→ **DIRECTIONS FOR THIS TASK**
According to the BB&T Financial Corporation report, what accounting method will be used for the merger with Southern National Corporation?
##### TEXT PASSAGE
Date of Report (Date of earliest event reported):  July 29, 1994


                          BB&T FINANCIAL CORPORATION
       -----------------------------------------------------------------
            (Exact name of registrant as specified in its charter)



      North Carolina                  0-7871                  56-1056232
- - ----------------------------       -------------          -----------------
(State or other jurisdiction        (Commission            (I.R.S. employer
     of incorporation)              file number)          identification no.)



 223 West Nash Street, Wilson, North Carolina                      27893
- - -----------------------------------------------                 -----------
  (Address of principal executive offices)                       (Zip code)



     Registrant's telephone number, including area code:   (919) 399-4291
                                                          ----------------


                                Not Applicable
       -----------------------------------------------------------------
         (Former name or former address, if changed since last report)

<PAGE>
 

Item 5. Other Events.
 

        On August 1, 1994, the Registrant and Southern National Corporation of 
Winston-Salem, North Carolina jointly announced the signing of a definitive 
agreement of merger. The merger of equals, unanimously approved on July 29 by 
the Boards of Directors of both companies, will be accomplished through a merger
to be accounted for as a pooling-of-interests. Included as exhibit 99.1 is the 
joint press release. 


Item 7. Financial Statements, Pro Forma Financial Information and Exhibits.


        (c) Exhibits

            99.1 Joint Press Release from BB&T Financial Corporation and 
Southern National Corporation of Winston-Salem, North Carolina, dated August 
1, 1994.



<PAGE>
 
                                  SIGNATURES

     Pursuant to the requirements of the Securities Exchange Act of 1934, the 
Registrant has duly caused this report to be signed on its behalf by the 
undersigned, thereunto duly authorized.
##########
##### DATA FOR REVIEW
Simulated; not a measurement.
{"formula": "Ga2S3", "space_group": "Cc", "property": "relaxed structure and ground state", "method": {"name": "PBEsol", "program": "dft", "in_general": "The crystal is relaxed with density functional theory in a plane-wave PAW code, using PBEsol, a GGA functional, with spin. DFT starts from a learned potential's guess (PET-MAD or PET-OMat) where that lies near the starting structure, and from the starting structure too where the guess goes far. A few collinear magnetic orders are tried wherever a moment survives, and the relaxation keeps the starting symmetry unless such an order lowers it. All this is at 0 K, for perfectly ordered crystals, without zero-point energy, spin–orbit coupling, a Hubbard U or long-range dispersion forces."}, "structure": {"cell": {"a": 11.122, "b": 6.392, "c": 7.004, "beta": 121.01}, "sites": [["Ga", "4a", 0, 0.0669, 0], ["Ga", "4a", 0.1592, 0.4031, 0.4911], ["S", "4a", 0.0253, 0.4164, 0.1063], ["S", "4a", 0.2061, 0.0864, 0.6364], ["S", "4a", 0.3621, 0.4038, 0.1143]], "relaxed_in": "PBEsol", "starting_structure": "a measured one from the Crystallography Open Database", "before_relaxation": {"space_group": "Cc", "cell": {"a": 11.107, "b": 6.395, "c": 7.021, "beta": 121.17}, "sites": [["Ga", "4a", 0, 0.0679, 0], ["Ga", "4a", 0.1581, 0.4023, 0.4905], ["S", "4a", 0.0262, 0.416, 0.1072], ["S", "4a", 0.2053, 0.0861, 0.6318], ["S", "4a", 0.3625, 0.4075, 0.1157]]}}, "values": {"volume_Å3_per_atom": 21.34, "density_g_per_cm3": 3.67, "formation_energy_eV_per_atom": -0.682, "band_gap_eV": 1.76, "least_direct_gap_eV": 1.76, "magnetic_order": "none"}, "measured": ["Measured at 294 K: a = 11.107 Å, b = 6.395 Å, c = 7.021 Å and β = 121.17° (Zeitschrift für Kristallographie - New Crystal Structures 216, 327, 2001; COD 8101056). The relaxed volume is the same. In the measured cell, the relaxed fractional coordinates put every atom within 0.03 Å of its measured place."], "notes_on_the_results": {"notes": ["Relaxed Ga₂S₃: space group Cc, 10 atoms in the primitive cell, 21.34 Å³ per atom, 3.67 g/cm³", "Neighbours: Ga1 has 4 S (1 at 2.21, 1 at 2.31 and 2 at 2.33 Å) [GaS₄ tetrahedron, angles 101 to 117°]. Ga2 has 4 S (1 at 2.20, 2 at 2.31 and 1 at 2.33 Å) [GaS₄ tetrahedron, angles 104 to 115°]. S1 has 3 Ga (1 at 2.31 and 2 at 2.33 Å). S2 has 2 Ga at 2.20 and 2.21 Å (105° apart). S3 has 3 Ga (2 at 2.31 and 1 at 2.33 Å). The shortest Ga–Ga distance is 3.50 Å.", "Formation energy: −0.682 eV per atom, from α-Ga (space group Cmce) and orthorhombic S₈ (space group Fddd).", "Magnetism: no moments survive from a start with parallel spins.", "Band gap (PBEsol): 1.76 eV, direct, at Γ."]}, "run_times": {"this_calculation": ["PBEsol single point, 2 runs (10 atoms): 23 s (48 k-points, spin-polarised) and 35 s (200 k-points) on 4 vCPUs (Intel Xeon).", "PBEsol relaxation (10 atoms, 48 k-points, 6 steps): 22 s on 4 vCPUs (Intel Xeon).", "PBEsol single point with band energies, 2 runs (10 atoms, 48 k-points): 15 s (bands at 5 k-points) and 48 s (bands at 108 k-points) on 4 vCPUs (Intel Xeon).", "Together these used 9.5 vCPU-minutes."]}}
##########
##### DATA FOR REVIEW
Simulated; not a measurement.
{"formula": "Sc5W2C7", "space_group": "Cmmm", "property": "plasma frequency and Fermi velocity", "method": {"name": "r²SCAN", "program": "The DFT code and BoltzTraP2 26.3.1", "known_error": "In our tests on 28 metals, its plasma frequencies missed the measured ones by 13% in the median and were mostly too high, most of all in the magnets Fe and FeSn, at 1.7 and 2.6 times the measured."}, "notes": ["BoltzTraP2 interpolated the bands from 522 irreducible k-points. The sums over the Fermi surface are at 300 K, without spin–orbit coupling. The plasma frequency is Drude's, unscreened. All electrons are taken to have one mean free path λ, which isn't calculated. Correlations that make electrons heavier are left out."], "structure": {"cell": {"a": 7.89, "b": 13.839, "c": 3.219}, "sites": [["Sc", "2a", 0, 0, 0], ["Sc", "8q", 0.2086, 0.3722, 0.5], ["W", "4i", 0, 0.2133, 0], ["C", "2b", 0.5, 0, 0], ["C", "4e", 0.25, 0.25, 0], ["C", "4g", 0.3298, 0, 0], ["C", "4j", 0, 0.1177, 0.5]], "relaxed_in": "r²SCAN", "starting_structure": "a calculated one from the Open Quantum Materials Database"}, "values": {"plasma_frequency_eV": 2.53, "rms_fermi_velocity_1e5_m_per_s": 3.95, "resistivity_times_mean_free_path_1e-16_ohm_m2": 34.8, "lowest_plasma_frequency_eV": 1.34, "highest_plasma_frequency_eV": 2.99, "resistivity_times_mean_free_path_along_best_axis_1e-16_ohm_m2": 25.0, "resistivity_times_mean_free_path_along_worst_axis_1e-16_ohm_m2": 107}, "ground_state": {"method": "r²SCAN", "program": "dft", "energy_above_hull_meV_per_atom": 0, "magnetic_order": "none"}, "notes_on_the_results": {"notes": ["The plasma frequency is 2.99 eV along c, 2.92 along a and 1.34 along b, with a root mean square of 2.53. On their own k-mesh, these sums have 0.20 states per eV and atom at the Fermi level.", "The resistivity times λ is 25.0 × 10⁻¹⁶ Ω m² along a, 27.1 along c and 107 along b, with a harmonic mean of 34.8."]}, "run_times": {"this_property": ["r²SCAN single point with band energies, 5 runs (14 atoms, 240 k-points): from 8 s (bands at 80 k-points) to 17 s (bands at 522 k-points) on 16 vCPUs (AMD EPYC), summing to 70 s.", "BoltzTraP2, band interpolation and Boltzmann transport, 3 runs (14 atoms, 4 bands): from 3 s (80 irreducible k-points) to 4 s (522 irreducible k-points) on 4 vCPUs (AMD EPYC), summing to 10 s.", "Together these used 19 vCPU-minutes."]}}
##########
→ **SOLUTION TO THIS PROBLEM**
It will be accounted for as a pooling-of-interests.